Inside a crack, silica flour, fumed silica, and angular heavy bauxite ceramics are going to stack together and stick together like Lego bricks, and will block the flow of gas or oil molecules. Crushing of the silica proppants will make this worse. The plugged crack will ruin the crack as a conduit for flow of gas or oil to the horizontal well. Sample images from the lab of fumed silica and silica flour show they are angular and more stackable than perfectly spherical DEEPROP.

  • How much does DEEPROP cost? How long does it take to pay out?

The best way to answer this is that operators see a payback of investment typically in 1-3 months.

Case studies.

A new paper(Ref 1)has been publishedby SPE (society of Petroleum Engineers) and summarizes several comparisons of wells using DEEPROP (DP) versus offset (nearby) wells without DP:

Case 1 – Barnett Shale. 4,200 lb of DP was added to the pad (the initial stage of the fracking operation) at a concentration of 0.1 lb/gal. This is a very low concentration as proppant concentrations of 40-70 proppant generally peak at 2-3 lb/gal.

Figure 1 shows the average cumulative BOE (barrels of oil-equivalent) production for the four DP wells vs the seven offset wells. As can be seen in the plot, the wells start at about the same point but start to separate with the uplift continuing to improve over time – reaching 24% after 25 months. This is consistent with the idea of having a larger conductivity propped fracture area.

Figure 1. Twenty-five month BOE average cumulative production of the 11 wells used in the Barnett Shale study.

Figure 1. Twenty-five month BOE average cumulative production of the 11 wells used in the Barnett Shale study.

Case 2 – Woodford Shale (SCOOP).

One operator conducted a study using 7 DP wells offset by 12 non-DP wells. This work was first reported on by Calvin et al in SPE 184863. As with the Barnett wells 4200 lbs of the DP was added as a liquid slurry into the pad at a concentration equivalent to 0.1 lb/gal.

The main reason this operator was using the DP was to reduce the frac pumping pressure. The pressure limit on the wellbore was 11,500 psi but the MP removed 800 – 1100 psi pumping pressure which allowed the frac treatment to be placed at a higher pump rate which effectively exposed more shale rock.
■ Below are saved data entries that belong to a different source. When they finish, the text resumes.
ML-r2SCAN gives SrGa2Cu3Ru3Rh (space group Cmcm, no. 63) a (ρλ)_max (worst transport axis) of 40.6 ×10⁻¹⁶ Ω m².

ML-r2SCAN predicts that Re4Mn (space group R-3m, no. 166) has a (ρλ)_max (worst transport axis) of 13.4 ×10⁻¹⁶ Ω m².

ML-r2SCAN predicts that Sr8Mn3N8 (space group C2/m, no. 12) has a (ρλ)_max (worst transport axis) of 220 ×10⁻¹⁶ Ω m².

ML-r2SCAN predicts that BaCrN3 (space group P21/m, no. 11) has a (ρλ)_max (worst transport axis) of 296 ×10⁻¹⁶ Ω m².

ML-r2SCAN gives Mg2PtSi (space group P63/mmc, no. 194) a (ρλ)_max (worst transport axis) of 78 ×10⁻¹⁶ Ω m².

ML-r2SCAN gives Hf3ZrCu2 (space group P4mm, no. 99) a (ρλ)_max (worst transport axis) of 31.9 ×10⁻¹⁶ Ω m².

ML-r2SCAN predicts that Ti4GeSnC2 (space group P-6m2, no. 187) has a (ρλ)_max (worst transport axis) of 33.1 ×10⁻¹⁶ Ω m².

ML-r2SCAN predicts that Er4Re6Ge10BW4 (space group P1, no. 1) has a (ρλ)_max (worst transport axis) of 60 ×10⁻¹⁶ Ω m².

ML-r2SCAN predicts that La16Mn3FeCu2 (space group P-6m2, no. 187) has a (ρλ)_max (worst transport axis) of 42.9 ×10⁻¹⁶ Ω m².

ML-r2SCAN gives Y6MnSr5 (space group Cmmm) a (ρλ)_max (worst transport axis) of 62 ×10⁻¹⁶ Ω m².

ML-r2SCAN gives BaIr2Al2 (space group P4/nmm, no. 129) a (ρλ)_max (worst transport axis) of 51 ×10⁻¹⁶ Ω m².

ML-r2SCAN gives MgAl3Zn2Ni6 (space group P-6m2, no. 187) a (ρλ)_max (worst transport axis) of 15.8 ×10⁻¹⁶ Ω m².

ML-r2SCAN predicts that CaAg3In2 (space group P63/mmc, no. 194) has a (ρλ)_max (worst transport axis) of 16.6 ×10⁻¹⁶ Ω m².

ML-r2SCAN predicts that Hf2Mn7 (space group C2/m, no. 12) has a (ρλ)_max (worst transport axis) of 47.4 ×10⁻¹⁶ Ω m².

ML-r2SCAN gives Y3MgAg2 (space group Cmmm, no. 65) a (ρλ)_max (worst transport axis) of 19.4 ×10⁻¹⁶ Ω m².

ML-r2SCAN predicts that Co4RhPt3 (space group C2/m, no. 12) has a (ρλ)_max (worst transport axis) of 11.5 ×10⁻¹⁶ Ω m².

The uplift was impressive: 72% after 24 months and 81% after 36 months (Figure 2).

Figure 2. Woodford (SCOOP) averaged cumulative BOE/1000 foot of lateral for 7 MP wells and 12 offset wells.

Takeaways:

Statistics are important in shale wells because it is well known that the variability from well to well in a shale play is large. Many wells are required to establish a trend, or in this study a difference between wells with DP versus wells with no DP.  
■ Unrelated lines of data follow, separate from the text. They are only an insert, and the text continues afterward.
{"compound": "monoclinic Al3C2", "space_group": "C2/c", "method": "ML-PBEsol", "ρ(300 K) [uOhm cm]": 22.5}
{"compound": "face-centered cubic platinum", "system": "dilute S solute", "method": "ML-r2SCAN", "solution energy referenced to the solute's elemental chemical potential [eV]": 1.76}
{"compound": "rhombohedral MgCdAl2Ti2(PO4)6 (10-14)", "space_group": "R3", "method": "ML-r²SCAN+U", "surface energy [J/m2]": 0.89}
{"compound": "triclinic B12H10Br2N2Zn", "space_group": "P-1", "method": "ML-r²SCAN+rVV10", "formation enthalpy [eV/atom]": -0.26}
{"compound": "tetragonal LiZn2Ge5P", "space_group": "I-42m", "system": "neutral Zn vacancy, Zn-rich", "method": "ML-r2SCAN", "ΔE_f [eV]": 1.63}
{"compound": "triclinic LiZnF6", "space_group": "P-1", "method": "ML-HSE06+D3", "formation enthalpy [eV/atom]": -1.61}
{"compound": "cubic Tb3Ga", "space_group": "Pm-3m", "method": "ML-r2SCAN", "K_0 [GPa]": 54}
{"compound": "cubic ordered GaSb0.25As0.75", "space_group": "P-43m", "method": "ML-HSE06", "estimated E_g [eV]": 0.76}
{"compound": "Ca6OAl", "space_group": "I4/mmm", "method": "ML-r2SCAN", "plasma energy [eV]": 2.85}
{"compound": "TiPt8/4H-SiC(0001)", "method": "ML-r²SCAN with HSE06 band edges", "remark": "this method failed a lab check", "electron barrier height [eV]": 1.96}
{"compound": "LaMgCuP2", "space_group": "P3m1", "method": "ML-r2SCAN", "hole effective mass [m0]": 0.49}
{"compound": "BiTlTe3", "space_group": "R3m", "method": "ML-vdW-DF-cx", "estimated E_g [eV]": 0.04}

Two cases studies show statistically-conclusive results:

  • The Barnett shale tests indicate an average production uplift of 24% after 25 months, and this has been attributed to a larger conductivity propped fracture area when using DP.
  • The Woodford Shale (SCOOP) trials lowered the frac pumping pressure which extended the fracture reach. The average production uplift was 72% after 24 months and 81% after 36 months. This is evidence for near-wellbore scouring of blockages by DP.
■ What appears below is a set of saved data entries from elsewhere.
| Crystal | Space group | System | Functional | Remark | Result |
|---|---|---|---|---|---|
| Cs3Rb3TaPS8 | P-43m | Ta on Rb's site | ML-DD-RSH-CAM | further charges may be stable | (+/0) defect level above the top of the valence band 3.04 eV |
| tetragonal lanthanum copper oxyselenide (101) on cubic SiGe(110) | - | - | ML-r2SCAN+rVV10 with HSE06 band edges | - | barrier height for holes going from the film to the substrate -0.67 eV |
| (110) tetragonal Co1 Ga2 Ni9 surface | P4/mmm | - | ML-r2SCAN | - | electron work function 4.48 eV |
| rhombohedral Ca1 In4 Pr5 Rh2 | R3m | - | ML-r2SCAN | 4f levels left out | estimated band gap 0.00 eV |
| Ba3Zr2O7 | I4/mmm | Er on Ba's site | ML-HSE06 | further charges may be stable; 4f levels left out | (+/0) defect level above the top of the valence band 4.75 eV |
| hexagonal Br2 H1 K1 | P6_3/mmc | - | ML-r2SCAN | - | ΔEf -1.12 eV/atom |
| amorphous LaTiSe (atomic ratio La:Ti:Se = 25:18:57) | - | - | ML-r2SCAN+rVV10 | a learned potential made the glass | ΔE_form -1.63 eV/atom |
| B3 beryllium telluride (110)/inverse perovskite potassium auride oxide (110) junction | - | - | ML-r2SCAN+rVV10 | this method failed a lab check | work per unit area to separate the interface into two free surfaces 0.26 J m-2 |
| In0.125Al0.0625Ga0.8125As/CdSTe (Te fraction 0.3125) on a (001) InP substrate | - | - | ML-HSE06 + SOC | this method failed a lab check | barrier height for electrons going from the first layer to the second layer -0.08 eV |
| tetragonal Be1 Te4 Y2 | I-4 | - | ML-r2SCAN | - | shear modulus G 21.1 GPa |
| triclinic Li1 O8 Pr1 S2 | P-1 | - | ML-r2SCAN | - | static k value 8.4 |
| monoclinic Ag1 Ba2 O6 W1 | C2/m | - | ML-r2SCAN | - | mh 1.43 m_e |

Other field tests are underway, but these will require comparisons between at least half-a-dozen wells that used DP and a similar number of offset wells without DP, before statistically viable conclusions can be drawn.

These two cases with conclusive results show production uplifts that were substantial and typically paid out in 1-3 months. The results clearly warrant further field trials to determine optimal concentrations and timing for adding DEEPROP to a fracking schedule. 

DEEPROP may turn out to be a Cinderella of proppant technology for even more successful shale-oil and shale-gas wells.

Reference 1: Carl Montgomery et al.: Utilizing Discrete Fracture Modeling and Microproppant to Predict and Sustain Production Improvements in Nano Darcy Rock, SPE-199741-MS. February 5, 2020.